Microsoft will offer guidance for the current quarter and that will shape up against estimates of $0.60 EPS and $17.38 billion. Thomson Reuters has its consensus estimates at $2.56 EPS and $69.65 billion in revenues for the Fiscal-2011. Everyone will want to draw inference here on Apple Inc. (NASDAQ: AAPL), but Apple has stalled as far as a stock. Due to Apple’s growth of the last year and due to the perpetual dead-money stance of Microsoft as a stock, Apple still has nearly $100 billion more in market capitalization per our own Real-Time 500 monitoring of the 500 largest companies by market cap.
Perhaps the biggest issue of all is Intel Corporation (NASDAQ: INTC). Intel managed to beat earnings and maintain above-consensus guidance in a manner that stunned everyone. The belief on Wall Street and Main Street was that Intel would warn ahead. This supports the notion that WinTel alliance could be a dup win. Another issue is Google Inc. (NASDAQ: GOOG), where Microsoft is actually winning back some search share with Bing. Its partnership with Yahoo! Inc. (NASDAQ: YHOO) ran into some technical difficulties in the first quarter, but this is supposed to be part of what is helping Microsoft.
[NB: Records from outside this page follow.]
## AlB2-type YSi2(11-20)/Cs2TeCl6(111) Schottky contact
ML-r2SCAN+rVV10 with HSE06 band edges results
remark: this method failed a lab check
E_c − E_F at the interface: 0.5 eV

## Ta(100)/MgSe2(100) Schottky contact
ML-r2SCAN+rVV10 with HSE06 band edges results
remark: this method failed a lab check
E_c − E_F at the interface: 1.3 eV

## Nb2B3(010)/AlAs(110) Schottky contact
ML-r2SCAN+rVV10 with HSE06 band edges results
remark: this method failed a lab check
E_c − E_F at the interface: 1.0 eV

## NiGe(101)/cubic C(111) Schottky contact, coincidence cell 2
ML-r2SCAN+rVV10 with HSE06 band edges results
remark: this method failed a lab check
E_c − E_F at the interface: 4.4 eV

## Nb4N5(100)/Cu2GeSe3(010) Schottky contact
ML-r2SCAN+rVV10 with HSE06 band edges results
remark: this method failed a lab check
E_c − E_F at the interface: 0.1 eV

## Sr(10-10)/InAs(110) Schottky contact
ML-r2SCAN+rVV10 with HSE06 band edges results
remark: this method failed a lab check
E_c − E_F at the interface: -0.4 eV

## TiSi(110)/rhombohedral Al2O3(0001) Schottky contact
ML-r2SCAN+rVV10 with HSE06 band edges results
remark: this method failed a lab check
E_c − E_F at the interface: 4.2 eV

## MoP(0001)/CaS(100) Schottky contact
ML-r2SCAN+rVV10 with HSE06 band edges results
remark: this method failed a lab check
E_c − E_F at the interface: 0.4 eV

## NbP(101)/trigonal Si3N4(10-10) Schottky contact
ML-r2SCAN+rVV10 with HSE06 band edges results
remark: this method failed a lab check
E_c − E_F at the interface: 4.0 eV

## In(101)/Bi2O2Te(101) Schottky contact
ML-r2SCAN+rVV10 with HSE06 band edges results
remark: this method failed a lab check
E_c − E_F at the interface: -0.6 eV

## Ti2AlC(0001)/Bi4Ge3O12(100) Schottky contact
ML-r2SCAN+rVV10 with HSE06 band edges results
remark: this method failed a lab check
E_c − E_F at the interface: 1.9 eV

## Au(111)/BaMg2Sb2(0001) Schottky contact
ML-r2SCAN+rVV10 with HSE06 band edges results
remark: this method failed a lab check
E_c − E_F at the interface: 0.6 eV

## LaPd3(111)/AlF3(10-14) Schottky contact
ML-r2SCAN+rVV10 with HSE06 band edges results
remark: this method failed a lab check
E_c − E_F at the interface: 3.1 eV

## PdHg(110)/KI(100) Schottky contact
ML-r2SCAN+rVV10 with HSE06 band edges results
remark: this method failed a lab check
E_c − E_F at the interface: 2.2 eV

## Th(100)/GeSb2Te4(0001) Schottky contact
ML-r2SCAN+rVV10 with HSE06 band edges results
remark: this method failed a lab check
E_c − E_F at the interface: 0.0 eV

## Fm-3m Ni(100) on P-4m2 AlGaAs2(100) [zincblende (110)]
ML-r2SCAN+rVV10 with HSE06 band edges results
remark: this method failed a lab check
E_c − E_F at the interface: 0.8 eV

## LaZn(100)/TlInTe2(211) Schottky contact, coincidence cell 4
ML-r2SCAN+rVV10 with HSE06 band edges results
remark: this method failed a lab check
E_c − E_F at the interface: 0.0 eV

## LiTl(110)/rhombohedral CuAlO2(01-12) Schottky contact
ML-r2SCAN+rVV10 with HSE06 band edges results
remark: this method failed a lab check
E_c − E_F at the interface: 1.2 eV

## W2C(111)/Ca3SnO(100) Schottky contact
ML-r2SCAN+rVV10 with HSE06 band edges results
remark: this method failed a lab check
E_c − E_F at the interface: 0.7 eV

## Hf2Ge(112)/CaCN2(01-12) Schottky contact
ML-r2SCAN+rVV10 with HSE06 band edges results
remark: this method failed a lab check
E_c − E_F at the interface: 1.7 eV

## Fm-3m YP(100) on Fm-3m Li2Te(110), fit 3
ML-r2SCAN+rVV10 with HSE06 band edges results
remark: this method failed a lab check
E_c − E_F at the interface: 1.6 eV

## P-31m Ta2N(0001) on C2/m As2Te3(100)
ML-r2SCAN+rVV10 with HSE06 band edges results
remark: this method failed a lab check
E_c − E_F at the interface: 0.3 eV

## Fe(110)/CaCrO4(101) Schottky contact
ML-r2SCAN+rVV10 with HSE06 band edges results
remark: this method failed a lab check
E_c − E_F at the interface: 0.3 eV

## MnAs(10-10)/Lu2SiO5(20-1) Schottky contact
ML-r2SCAN+rVV10 with HSE06 band edges results
remark: this method failed a lab check
E_c − E_F at the interface: 2.8 eV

formula  theory  remark  result
amorphous As39Si20Ge10S31  ML-r2SCAN+D3  a learned potential made the glass  estimated bandgap without tail states 1.71 eV
amorphous Si60Al30Ti10 oxide  ML-r²SCAN  a learned potential made the glass  estimated bandgap energy with band tails included 3.19 eV
amorphous antimony-selenium (32 at.% Sb and 68 at.% Se)  ML-r2SCAN+D3  a learned potential made the glass  estimated bandgap without tail states 1.05 eV
amorphous S28Si28Se21Te23  ML-HSE06  a learned potential made the glass  estimated bandgap without tail states 2.47 eV
amorphous germanium-silicon-selenium (36 at.% Ge, 6 at.% Si and 58 at.% Se)  ML-r2SCAN+D3  a learned potential made the glass  estimated bandgap without tail states 1.70 eV
amorphous Al20.1Ta8.5Si6.7O64.7  ML-HSE06  a learned potential made the glass  estimated bandgap energy with band tails included 5.04 eV
amorphous Y50Al43Sc7 oxynitride with 33% N  ML-r²SCAN  a learned potential made the glass  estimated bandgap energy with band tails included 2.95 eV
amorphous Si10Ge6Se60S24  ML-r2SCAN+D3  a learned potential made the glass  estimated bandgap without tail states 1.94 eV
amorphous barium-gallium-tellurium-selenium (18 at.% Ba, 17 at.% Ga, 33 at.% Te and 32 at.% Se)  ML-r2SCAN+D3  a learned potential made the glass  estimated bandgap without tail states 1.57 eV
amorphous scandium-silicon-tellurium-selenium (9 at.% Sc, 13 at.% Si, 65 at.% Te and 13 at.% Se)  ML-r2SCAN+D3  a learned potential made the glass  estimated bandgap without tail states 1.19 eV
amorphous silicon-antimony-selenium (6 at.% Si, 58 at.% Sb and 36 at.% Se)  ML-r2SCAN+D3  a learned potential made the glass  estimated bandgap without tail states 1.13 eV
amorphous La20.8Bi9.6Al9.6O60  ML-HSE06  a learned potential made the glass  estimated bandgap energy with band tails included 4.01 eV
At the ML-hybrid DFT (HSE06) level, the (001) surface plane of K2Cu2SnO4 (potassium copper tin oxide) in C2/c, #15 (from the bulk band edges) shows an ionisation energy of 4.02 eV.
According to ML-DFT (r2SCAN), glassy Co-Zr-Y (21 at.% Zr and 18 at.% Y, balance Co) (remark: a learned potential made the glass) has a mass per unit volume of 7.09 g/cc.
According to ML-hybrid DFT (HSE06), Te-Ge-Ga glass (24 at.% Ge and 20 at.% Ga, balance Te) (remark: a learned potential made the glass) has an estimated electronic gap not counting tail states of 1.46 eV.
According to ML-DFT (r2SCAN), the (10-1) surface plane of Ni5O6 (nickel oxide) in C2/m, #12 has an E_ads(H) from r2SCAN of -0.90 eV.
At the ML-hybrid DFT (HSE06) level, Y11OsF36 (yttrium osmium fluoride) in P1, #1 shows a high-frequency relative permittivity of 2.52.
According to ML-DFT (r2SCAN), AlNaAs2O7 (001) in P2_1/c, #14 has a specific surface energy of 0.86 J m-2.
At the ML-r2SCAN with HSE06 band edges level, a Mg-for-Sc substitution (MgSc) in ordered Sc2Te0.5S2.5 in C2/m, #12 (optimal growth conditions for forming the defect) (remark: further charges may be stable) shows a formation energy (E_F = E_g/2) of 0.57 eV.
At the ML-r2SCAN+U level, KMnCr2O8 (potassium manganese chromium oxide) in P-1, #2 (remark: without LO-TO splitting) shows a maximum zone-center phonon frequency (no LO-TO splitting) of 978 cm⁻¹.
According to ML-DFT (r2SCAN), the interchange of one Pt atom and one C atom in AgBTePt6C in P3m1, #156 (charge: 0) has a ΔE for site exchange of a nearby atom pair of 1.95 eV.
According to ML-r2SCAN with hybrid band edges, amorphous BeTiO3 on a GaN substrate (remark: a learned potential made the glass; this method failed a lab check) has a conduction band discontinuity ΔE_c (positive if higher in BeTiO3) of 0.91 eV.
At the ML-hybrid DFT (HSE06) level, YSO3 in C2/m shows an estimated VBM–CBM gap of 4.33 eV.
According to ML-r2SCAN, quasi-harmonic to first order, Mn6In2C (manganese indium carbide) in Fm-3m, #225 has a r2SCAN-calculated average linear thermal expansivity at room temperature of 13.7 ppm/K.
At the ML-r2SCAN+rVV10 level, HfSe2 monolayer/Au(110) shows a work of separation without relaxation of 0.74 J m-2.
According to ML-DFT (r2SCAN), AlZr4Nd3PC3 (211) in Pm-3m, #221 has a specific surface energy of 1.49 J m-2.
At the ML-DFT (r2SCAN) level, LaNiGaGe2 (lanthanum nickel gallium germanide) in P3m1, #156 shows a plasma energy of 3.70 eV.
According to ML-r2SCAN+rVV10, a film of Sb(0001) on RuO2(101) (remark: this method failed a lab check) has an ideal work of separation (W_sep) of 0.79 J m-2.
At the ML-hybrid DFT (HSE06) level, ZnP8S in P2_1/m, #11 shows an estimated VBM–CBM gap of 1.24 eV.
At the ML-r2SCAN+rVV10 level, the Sr-Ca-Pd-Al compound SrCaPdAl in R3m, #160 shows a bulk modulus K of 25.3 GPa.
According to ML-DFT (r2SCAN), the (010) surface plane of Mn-Cu-Ir compound Mn13Cu13Ir4 in Cm, #8 has a work function of 4.44 eV.
At the ML-r2SCAN+rVV10 level, the (13-2) surface of Ta2PdSe2S4 in C2/m shows a work function of 5.57 eV.
At the ML-hybrid DFT (HSE06) level, RbTe2HI2Cl in Cmcm, #63 shows an estimated VBM–CBM gap of 0.04 eV.
According to ML-r2SCAN with HSE06 band edges, a H interstitial defect (H_{i}) in Ca2TiO4 (calcium titanium oxide) in Pnma, #62 (optimal growth conditions for forming the defect) (remark: further charges may be stable) has a formation energy (E_F = E_g/2) of 0.90 eV.
At the ML-r2SCAN with HSE06 band edges level, a Ni4B3/Ge(001) Schottky junction (remark: this method failed a lab check) shows an n-SBH of 0.56 eV.
At the ML-DFT (r2SCAN) level, MnAu4Pd3 in P4/mmm shows a shear elastic modulus of 39.2 GPa.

{"compound": "NH4B6PO10(OH)4·H2O", "space_group": "P-1, No. 2", "method": "ML-r2SCAN+rVV10", "effective mass of a hole (m*h) [m_e]": 18}
{"compound": "Cu(HTeO3)2·2H2O", "space_group": "P2_1/c, No. 14", "method": "ML-r2SCAN+rVV10", "effective mass of a hole (m*h) [m_e]": 14}
{"compound": "Ta2Si2O8(MoO4)", "space_group": "P-1, No. 2", "method": "ML-r²SCAN", "effective mass of a hole (m*h) [m_e]": 5}
{"compound": "Si4H10CuIN2", "space_group": "P1", "method": "ML-r2SCAN+rVV10", "effective mass of a hole (m*h) [m_e]": 4}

Estimates from a network trained on simulations for known or invented materials (not first-principles results)

Crystal & Symmetry & System & Theory & Result \\
\hline
(100)-oriented CaNbO₃ surface & Pm3̄m & - & ML-RPBE & DFT-RPBE adsorption energy E_ads of H -0.37 eV \\
V2W2AlC3 & P63/mmc & (0001) surface & ML-RPBE & DFT-RPBE adsorption energy E_ads of O -1.60 eV \\
(100)-oriented GaAl₄As₅ surface & Imm2 & - & ML-r2SCAN & CH₃ adsorption energy (r2SCAN) 0.87 eV \\
Ni3Sn2S2 & R-3m & (10-14) surface & ML-RPBE & ΔE_CO* (RPBE) -0.97 eV \\
(102)-oriented Fe₃GaAl₂ surface & P4/mmm & - & ML-RPBE & DFT-RPBE adsorption energy E_ads of N -0.64 eV \\
(100)-oriented Sc₇N₈ surface & P1̄ & - & ML-r2SCAN & sulfur adsorption energy calculated with the r²SCAN functional -1.51 eV \\
Mg2GeP2Se & I-4m2 & (103) surface & an ML model of the study of adsorption in HSE06 (starting from r²SCAN's structures) & adsorption energy E_ads of H at the HSE06 level -0.15 eV \\
(112̄0)-oriented Zr₉Re₄P surface & P6₃/mmc & - & ML-RPBE & ΔE_OH* (RPBE) -2.19 eV \\
(112)-oriented Fe₅Ir₂Ga surface & P4/mmm & - & ML-r2SCAN & oxygen adsorption energy calculated with the r²SCAN functional -0.70 eV \\
ErPt2Pb & Pnma & (211) surface & ML-r2SCAN & OOH adsorption energy (r2SCAN) 2.22 eV \\
Ni3Si & Pnma & (100) surface & ML-RPBE & DFT-RPBE adsorption energy E_ads of O 0.28 eV \\
(202̄5)-oriented Si₂Pt₂Sn surface & R3̄m & - & an ML model of the study of adsorption in HSE06 (starting from r²SCAN+rVV10's structures) & energy of adsorption of CO from the Heyd–Scuseria–Ernzerhof (HSE06) functional -0.60 eV \\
Learned estimates of DFT results (not calculations).

With ML-HSE06+SOC, we obtain for an InGaAs (In fraction 0.5)/InAs heterostructure, pseudomorphic on GaSb(001) (remark: this method failed a lab check) a conduction band lineup (InAs measured from In<sub>0.5</sub>Ga<sub>0.5</sub>As) of -0.1 eV. With ML-HSE06+SOC, we obtain for a SiGe (Ge fraction 0.875)/Si<sub>0.875</sub>Ge<sub>0.0625</sub>Sn<sub>0.0625</sub> heterostructure, pseudomorphic on Si<sub>0.5</sub>Ge<sub>0.5</sub>(001) (remark: this method failed a lab check) a conduction band lineup (Si<sub>0.875</sub>Ge<sub>0.0625</sub>Sn<sub>0.0625</sub> measured from Si<sub>0.125</sub>Ge<sub>0.875</sub>) of -0.4 eV. Calculations on a ZnSe/GaAsP (P fraction 0.1875) heterostructure, pseudomorphic on In<sub>0.375</sub>Al<sub>0.625</sub>As(001) with ML-HSE06+SOC (remark: this method failed a lab check) yield a conduction band lineup (GaAs<sub>0.8125</sub>P<sub>0.1875</sub> measured from ZnSe) of -0.2 eV. Calculations on a Hg<sub>0.1875</sub>Zn<sub>0.25</sub>Cd<sub>0.4375</sub>Mg<sub>0.125</sub>Te/CdTe heterostructure, pseudomorphic on CdTe(001) with ML-HSE06+SOC (remark: this method failed a lab check) yield a conduction band lineup (CdTe measured from Hg<sub>0.1875</sub>Zn<sub>0.25</sub>Cd<sub>0.4375</sub>Mg<sub>0.125</sub>Te) of 0.1 eV. Calculations on an In<sub>0.625</sub>Al<sub>0.375</sub>As<sub>0.5625</sub>Sb<sub>0.4375</sub>/AlGaSb (Al fraction 0.5) heterostructure, pseudomorphic on GaSb(110) with ML-HSE06+SOC (remark: this method failed a lab check) yield a conduction band lineup (Al<sub>0.5</sub>Ga<sub>0.5</sub>Sb measured from In<sub>0.625</sub>Al<sub>0.375</sub>As<sub>0.5625</sub>Sb<sub>0.4375</sub>) of 0.6 eV. With ML-HSE06+SOC, we obtain for a GaAs/In<sub>0.875</sub>Ga<sub>0.125</sub>As<sub>0.5625</sub>P<sub>0.4375</sub> heterostructure, pseudomorphic on GaAs(001) (remark: this method failed a lab check) a conduction band lineup (In<sub>0.875</sub>Ga<sub>0.125</sub>As<sub>0.5625</sub>P<sub>0.4375</sub> measured from GaAs) of -0.4 eV. Calculations on an In<sub>0.6875</sub>Al<sub>0.3125</sub>As<sub>0.875</sub>P<sub>0.125</sub>/GaAsSb (Sb fraction 0.4375) heterostructure, pseudomorphic on GaP(001) with ML-HSE06+SOC (remark: this method failed a lab check) yield a conduction band lineup (GaAs<sub>0.5625</sub>Sb<sub>0.4375</sub> measured from In<sub>0.6875</sub>Al<sub>0.3125</sub>As<sub>0.875</sub>P<sub>0.125</sub>) of 0.3 eV. Calculations on an In<sub>0.8125</sub>Ga<sub>0.1875</sub>As<sub>0.5</sub>P<sub>0.5</sub>/InP heterostructure, pseudomorphic on InP(110) with ML-HSE06+SOC (remark: this method failed a lab check) yield a conduction band lineup (InP measured from In<sub>0.8125</sub>Ga<sub>0.1875</sub>As<sub>0.5</sub>P<sub>0.5</sub>) of 0.2 eV. Calculations on a GaAsSb (Sb fraction 0.5)/GaAsP (P fraction 0.4375) heterostructure, pseudomorphic on GaAs<sub>0.5625</sub>P<sub>0.4375</sub>(001) with ML-HSE06+SOC (remark: this method failed a lab check) yield a conduction band lineup (GaAs<sub>0.5625</sub>P<sub>0.4375</sub> measured from GaAs<sub>0.5</sub>Sb<sub>0.5</sub>) of 0.2 eV. With ML-HSE06+SOC, we obtain for an In<sub>0.4375</sub>Ga<sub>0.5625</sub>As<sub>0.25</sub>P<sub>0.75</sub>/HgCdSe (Hg fraction 0.1875) heterostructure, pseudomorphic on GaSb(110) (remark: this method failed a lab check) a conduction band lineup (Hg<sub>0.1875</sub>Cd<sub>0.8125</sub>Se measured from In<sub>0.4375</sub>Ga<sub>0.5625</sub>As<sub>0.25</sub>P<sub>0.75</sub>) of 0.0 eV. Calculations on an In<sub>0.0625</sub>Al<sub>0.9375</sub>As<sub>0.25</sub>P<sub>0.75</sub>/AlGaAs (Al fraction 0.75) heterostructure, pseudomorphic on Al<sub>0.4375</sub>Ga<sub>0.5625</sub>As(001) with ML-HSE06+SOC (remark: this method failed a lab check) yield a conduction band lineup (Al<sub>0.75</sub>Ga<sub>0.25</sub>As measured from In<sub>0.0625</sub>Al<sub>0.9375</sub>As<sub>0.25</sub>P<sub>0.75</sub>) of 0.4 eV. With ML-HSE06+SOC, we obtain for GaAs0.1875P0.8125/In0.0625Ga0.9375Sb on GaAs(001) (remark: this method failed a lab check) a conduction band lineup (In<sub>0.0625</sub>Ga<sub>0.9375</sub>Sb measured from GaAs<sub>0.1875</sub>P<sub>0.8125</sub>) of 0.0 eV. With ML-HSE06+SOC, we obtain for Zn0.625Cd0.375Te/Zn0.75Mg0.25Te on In0.25Al0.75Sb(001) (remark: this method failed a lab check) a conduction band lineup (Zn<sub>0.75</sub>Mg<sub>0.25</sub>Te measured from Zn<sub>0.625</sub>Cd<sub>0.375</sub>Te) of 0.3 eV. Calculations on an In<sub>0.8125</sub>Al<sub>0.1875</sub>As<sub>0.625</sub>P<sub>0.375</sub>/Al<sub>0.0625</sub>Ga<sub>0.9375</sub>As<sub>0.25</sub>Sb<sub>0.75</sub> heterostructure, pseudomorphic on GaAs(001) with ML-HSE06+SOC (remark: this method failed a lab check) yield a conduction band lineup (Al<sub>0.0625</sub>Ga<sub>0.9375</sub>As<sub>0.25</sub>Sb<sub>0.75</sub> measured from In<sub>0.8125</sub>Al<sub>0.1875</sub>As<sub>0.625</sub>P<sub>0.375</sub>) of 0.4 eV. With ML-HSE06+SOC, we obtain for a GaAs/ZnMgS (Zn fraction 0.1875) heterostructure, pseudomorphic on Ge(110) (remark: this method failed a lab check) a conduction band lineup (Zn<sub>0.1875</sub>Mg<sub>0.8125</sub>S measured from GaAs) of 0.4 eV. With ML-HSE06+SOC, we obtain for an InGaAs (In fraction 0.125)/GaAsSb (Sb fraction 0.5) heterostructure, pseudomorphic on GaAs(001) (remark: this method failed a lab check) a conduction band lineup (GaAs<sub>0.5</sub>Sb<sub>0.5</sub> measured from In<sub>0.125</sub>Ga<sub>0.875</sub>As) of 0.3 eV. With ML-HSE06+SOC, we obtain for a GaAsSb (Sb fraction 0.75)/Zn<sub>0.9375</sub>Mg<sub>0.0625</sub>Se<sub>0.1875</sub>Te<sub>0.8125</sub> heterostructure, pseudomorphic on Zn<sub>0.125</sub>Cd<sub>0.875</sub>Te(001) (remark: this method failed a lab check) a conduction band lineup (Zn<sub>0.9375</sub>Mg<sub>0.0625</sub>Se<sub>0.1875</sub>Te<sub>0.8125</sub> measured from GaAs<sub>0.25</sub>Sb<sub>0.75</sub>) of 0.8 eV. With ML-HSE06+SOC, we obtain for a ZnSTe (Te fraction 0.375)/Ge heterostructure, pseudomorphic on Si<sub>0.875</sub>Ge<sub>0.125</sub>(001) (remark: this method failed a lab check) a conduction band lineup (Ge measured from ZnS<sub>0.625</sub>Te<sub>0.375</sub>) of -0.1 eV. Calculations on a SiGe (Ge fraction 0.78125)/SiSn (Sn fraction 0.03125) heterostructure, pseudomorphic on Si<sub>0.3125</sub>Ge<sub>0.6875</sub>(001) with ML-HSE06+SOC (remark: this method failed a lab check) yield a conduction band lineup (Si<sub>0.96875</sub>Sn<sub>0.03125</sub> measured from Si<sub>0.21875</sub>Ge<sub>0.78125</sub>) of -0.6 eV. Calculations on an In<sub>0.5625</sub>Al<sub>0.4375</sub>As<sub>0.875</sub>Sb<sub>0.125</sub>/InAs heterostructure, pseudomorphic on InP(001) with ML-HSE06+SOC (remark: this method failed a lab check) yield a conduction band lineup (InAs measured from In<sub>0.5625</sub>Al<sub>0.4375</sub>As<sub>0.875</sub>Sb<sub>0.125</sub>) of -0.6 eV. Calculations on In0.3125Al0.375Ga0.3125As/In0.6875Ga0.3125As on In0.47Al0.53As(110) with ML-HSE06+SOC (remark: this method failed a lab check) yield a conduction band lineup (In<sub>0.6875</sub>Ga<sub>0.3125</sub>As measured from In<sub>0.3125</sub>Al<sub>0.375</sub>Ga<sub>0.3125</sub>As) of -0.4 eV. With ML-HSE06+SOC, we obtain for an InAlAs (In fraction 0.5625)/GaSb heterostructure, pseudomorphic on GaSb(001) (remark: this method failed a lab check) a conduction band lineup (GaSb measured from In<sub>0.5625</sub>Al<sub>0.4375</sub>As) of 0.4 eV. With ML-HSE06+SOC, we obtain for an In<sub>0.1875</sub>Ga<sub>0.8125</sub>As<sub>0.75</sub>P<sub>0.25</sub>/InAlAs (In fraction 0.125) heterostructure, pseudomorphic on GaAs(001) (remark: this method failed a lab check) a conduction band lineup (In<sub>0.125</sub>Al<sub>0.875</sub>As measured from In<sub>0.1875</sub>Ga<sub>0.8125</sub>As<sub>0.75</sub>P<sub>0.25</sub>) of 0.2 eV. With ML-HSE06+SOC, we obtain for a GaAsSb (Sb fraction 0.375)/InAlP (In fraction 0.875) heterostructure, pseudomorphic on InP(001) (remark: this method failed a lab check) a conduction band lineup (In<sub>0.875</sub>Al<sub>0.125</sub>P measured from GaAs<sub>0.625</sub>Sb<sub>0.375</sub>) of 0.1 eV. With ML-HSE06+SOC, we obtain for MgS0.1875Se0.8125/Hg0.5625Mg0.4375S on Zn0.4375Mg0.5625Se(001) (remark: this method failed a lab check) a conduction band lineup (Hg<sub>0.5625</sub>Mg<sub>0.4375</sub>S measured from MgS<sub>0.1875</sub>Se<sub>0.8125</sub>) of -1.4 eV. With ML-HSE06+SOC, we obtain for an InAlP (In fraction 0.0625)/AlAsP (P fraction 0.5) heterostructure, pseudomorphic on GaAs(001) (remark: this method failed a lab check) a conduction band lineup (AlAs<sub>0.5</sub>P<sub>0.5</sub> measured from In<sub>0.0625</sub>Al<sub>0.9375</sub>P) of 0.1 eV. Calculations on a ZnSSe (Se fraction 0.9375)/ZnSTe (Te fraction 0.375) heterostructure, pseudomorphic on InP(001) with ML-HSE06+SOC (remark: this method failed a lab check) yield a conduction band lineup (ZnS<sub>0.625</sub>Te<sub>0.375</sub> measured from ZnS<sub>0.0625</sub>Se<sub>0.9375</sub>) of 0.2 eV. With ML-HSE06+SOC, we obtain for an AlGaAs (Al fraction 0.875)/InAsP (P fraction 0.625) heterostructure, pseudomorphic on GaAs(001) (remark: this method failed a lab check) a conduction band lineup (InAs<sub>0.375</sub>P<sub>0.625</sub> measured from Al<sub>0.875</sub>Ga<sub>0.125</sub>As) of -0.5 eV. With ML-HSE06+SOC, we obtain for an In<sub>0.125</sub>Ga<sub>0.875</sub>As<sub>0.5625</sub>P<sub>0.4375</sub>/AlGaAs (Al fraction 0.4375) heterostructure, pseudomorphic on GaAs(001) (remark: this method failed a lab check) a conduction band lineup (Al<sub>0.4375</sub>Ga<sub>0.5625</sub>As measured from In<sub>0.125</sub>Ga<sub>0.875</sub>As<sub>0.5625</sub>P<sub>0.4375</sub>) of 0.3 eV. Calculations on an AlGaSb (Al fraction 0.5625)/CdMgS (Cd fraction 0.8125) heterostructure, pseudomorphic on GaSb(110) with ML-HSE06+SOC (remark: this method failed a lab check) yield a conduction band lineup (Cd<sub>0.8125</sub>Mg<sub>0.1875</sub>S measured from Al<sub>0.5625</sub>Ga<sub>0.4375</sub>Sb) of -1.0 eV. With ML-HSE06+SOC, we obtain for an AlAsP (P fraction 0.25)/Al<sub>0.6875</sub>Ga<sub>0.3125</sub>As<sub>0.125</sub>Sb<sub>0.875</sub> heterostructure, pseudomorphic on GaSb(001) (remark: this method failed a lab check) a conduction band lineup (Al<sub>0.6875</sub>Ga<sub>0.3125</sub>As<sub>0.125</sub>Sb<sub>0.875</sub> measured from AlAs<sub>0.75</sub>P<sub>0.25</sub>) of 0.8 eV. With ML-HSE06+SOC, we obtain for an InGaAs (In fraction 0.9375)/Zn<sub>0.125</sub>Mg<sub>0.875</sub>S<sub>0.375</sub>Te<sub>0.625</sub> heterostructure, pseudomorphic on InP(001) (remark: this method failed a lab check) a conduction band lineup (Zn<sub>0.125</sub>Mg<sub>0.875</sub>S<sub>0.375</sub>Te<sub>0.625</sub> measured from In<sub>0.9375</sub>Ga<sub>0.0625</sub>As) of 1.4 eV.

We would always worry that perhaps Japan will be an issue for Microsoft. So far, the damage to business there has not seemed to be as deep as the fears were initially. The company is a quarter past the Kinect hype, but we have to wonder about all these reports on slowing PC sales due to smartphones and tablets taking all of the steam. Neither Intel nor Microsoft have been big beneficiaries of this tablet-PC and smartphone growth. Still, the same logic was being used by many for Intel and they managed to say that those figures might not be as grim as the headlines may have suggested.
The consensus analyst price target remains elusive… That is still up closer to $33.50 per share. Most analysts are lukewarm on the fundamentals but warm on value. It is hard to think of Microsoft as a value stock considering that it had been the greatest growth story of all-time before Apple came along. Some even argue that Microsoft is a value trap. We do consider it a value stock rather than a value trap. Our only issue is that with a market capitalization of more than $200 billion we don’t know how much money value investors are willing to keep throwing that way when there are many mid-cap value stocks that could be private equity or peer merger target companies down the road.
We opined back in the first days of 2009 that Microsoft and many other key technology companies are no longer growth companies. They are utilities, and we have not changed that opinion in the slightest. We don’t want to get too far off the edge and say they are toasters, but let’s say that they are close. If we use the Thomson Reuters estimates of $2.56 EPS for 2011 (JUne) and $2.76 for 2012, it gets hard to argue over whether or not Microsoft is cheap. It trades at just over 10-times this year’s earnings and about 9.6-times forward earnings. So, it is value… But Microsoft also trades almost like a traditional utility company. Microsoft even comes with a 2.4% dividend yield.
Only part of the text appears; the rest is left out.